Comment 16 for bug 1007027

Revision history for this message
Mike Bayer (zzzeek) wrote :

I'm not sure what approach we want to take on this, though I am partial towards leaving the "ping" in, as while it is not foolproof, until we can agree upon an approach that will wrap all API methods in a retry decorator, it does decrease the chance of an error when the DB has been restarted and a new API method starts up, before the application has had the chance to hit the database.

Let me point out a critical feature that is not present here nor in the linked blog post - that this is a ping per *transaction*, not per execution. When using Session.begin(), the connection is checked out from the pool just at that point, then the ping happens, and that's it.

Now with Nova and others, there is a major architectural issue which is that they call upon get_session() on a per-function-call basis in many cases, and due to the way EngineFacade is designed right now, this means that some API calls run multiple transactions on multiple, simultaneous connections at once - this is the reason we had this error: https://bugs.launchpad.net/oslo.db/+bug/1367354. So in my view, the "SELECT 1" degrading performance *is* something that will require code changes to Nova, but I'd like to propose a rework of EngineFacade first which will have some consistent pattern that hopefully can apply to all consuming projects (Neutron in particular has a very different pattern it seems, I'm going to try to come up with something there as well).

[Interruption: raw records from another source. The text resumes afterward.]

Crystal record: Ba4Pb2BiAsSb2 (Pm)

This crystal was derived from Ba2HgAsSb (P21/m) by replacing 50% of the As by Bi in an ordered pattern, then replacing Hg by Pb.

Method
The geometry is from r2SCAN (our DFT code, 500 eV cutoff) under symmetry constraints. Values from the hybrid HSE06 (our DFT code) and PBEsol (our DFT code) follow a separate relaxation.

Computing times, on virtual CPUs of a shared AMD EPYC server
Method | k-points | One run
r2SCAN (our DFT code) | 4×6×4 | 1.7 min on 2 CPUs
PBEsol (our DFT code) | 4×6×4 | 2.2 min on 1 CPU
MS0 (VASP) | 4×6×4 | not given
r2SCAN+rVV10+SOC (our DFT code) | 4×6×4 | 3.1 min on 8 CPUs
r2SCAN0 (VASP) | 2×3×2 | not given
HSE06 (our DFT code) | 4×6×4 | 2.7 min on 8 CPUs
One run is the wall time to compute the 10-atom cell from scratch, at fixed geometry with those k-points, plus any analysis of its bands, orbitals and charges, which differs between methods. Semilocal runs correct the energies, forces and stresses of r2SCAN0 (VASP) for a coarse k-mesh, and a single run's time leaves them out.

An atom moved by 1.0 Å as the cell relaxed, so its bonds may not be those that it was built with. Spin-orbit coupling is left out of the properties listed below, though the crystal holds Bi, Pb and Sb.

Properties
Property | r2SCAN | HSE06 | PBEsol
Band gap (eV) | 0.32 | 0.42 | 0.13
Formation energy (eV/atom) | −0.919 | −0.852 | −0.725
Volume per atom (Å³) | 41.44 | 41.19 | 39.40
Harmonic-mean electron mass (m_e) | 0.243 | 0.216 | n/a
Harmonic-mean hole mass (m_e) | 0.52 | 0.42 | n/a
Highest TO phonon at Γ (cm⁻¹) | 170 | n/a | 168

In r2SCAN the gap is indirect. r2SCAN0 typically makes a semiconductor's gap 0.7 eV too wide. The hybrid r2SCAN0 in the program VASP disagrees on the band gap, giving 1.17 eV.

Stability
At 0 K, r2SCAN finds no imaginary vibration at the zone centre.

Structure
The crystal is monoclinic (Pm). Its primitive cell in extended XYZ format, in Å:
10
Lattice="9.2395 0 0.1113 0 4.6877 0 -3.2667 0 9.5291" pbc="T T T"
Bi 4.493 3.516 7.75
As 1.218 1.172 1.849
Sb 5.188 3.516 3.022
Sb 0.122 1.172 6.513
Ba 1.711 3.516 4.134
Ba 5.918 1.172 5.503
Ba -1.66 3.516 9.01
Ba 7.395 1.172 0.963
Pb 1.543 3.516 8.066
Pb 3.935 1.172 1.392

The pattern I'm thinking probably is along the lines of a decorator, so in theory the retry-method-on-disconnect could happen there as well (it will be able to track nesting of calls as well). IMHO a "SELECT 1" that is done only per-transaction, within a pattern where the scope of transactions is transparently managed via function-level declarations, is not a major performance issue, though if we agree upon transparent retry for all API methods then we can remove it. Though transparent retry is not without issues, if the API method also does something else that is not atomically part of the transaction, like writing a file, starting a job, or something. I'm not sure to what degree we have to worry about that.